Having planned the works for almost two years, Hirst had to borrow money from friends in order to finance their fabrication. Despite this, he insisted on making two, “like bookends”. Throughout his career, pairs and duplicates have remained an important element to Hirst’s work. He states: “It undermines this idea of being unique. There’s a comfort I get from it that I love. Each part of a pair has its own life, independent of the other, but they live together.”
‘A Thousand Years’ and ‘A Hundred Years’ synthesize two forces central to Hirst’s work: the desire to create an aesthetically successful visual display, and an exploration into the deep profundities of life and death. Although admitting to having a “Frankenstein moment” of horror at the death of the flies, the use of living creatures enabled Hirst to incorporate an element of movement into the works.

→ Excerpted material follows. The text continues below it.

Machine-learning estimates, not calculations

{"formula": "HfO2", "case": "Se_O–V_O complex [+2], polar orthorhombic", "xc": "ML-predicted r2SCAN", "migration barrier [eV]": 1.99}
{"formula": "4H-SiC", "sg": "P63mc", "case": "Al on C's site next to Ti on Si's site", "xc": "ML-HSE06", "binding energy with pair and constituents neutral [eV]": 0.6}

After studying Naum Gabo, Hirst found that the flies successfully satisfied his ambition to “suspend things without strings or wires and have them constantly change pattern in space”.
The artist Lucian Freud stated that, with ‘A Thousand Years’ being one of his earliest exhibited pieces, Hirst had perhaps “started with the final act”. Explaining that, “your whole life could be like points in space, like nearly nothing,” Hirst provokes a reconsideration of how we respond to death in the works; the fate of the flies at the hands of a machine that is commonplace even in vegetarian restaurants, is rendered uncomfortable by the gallery setting. Of the thematic prevalence of death in his work, Hirst explains: “You can frighten people with death or an idea of their own mortality, or it can actually give them vigour.”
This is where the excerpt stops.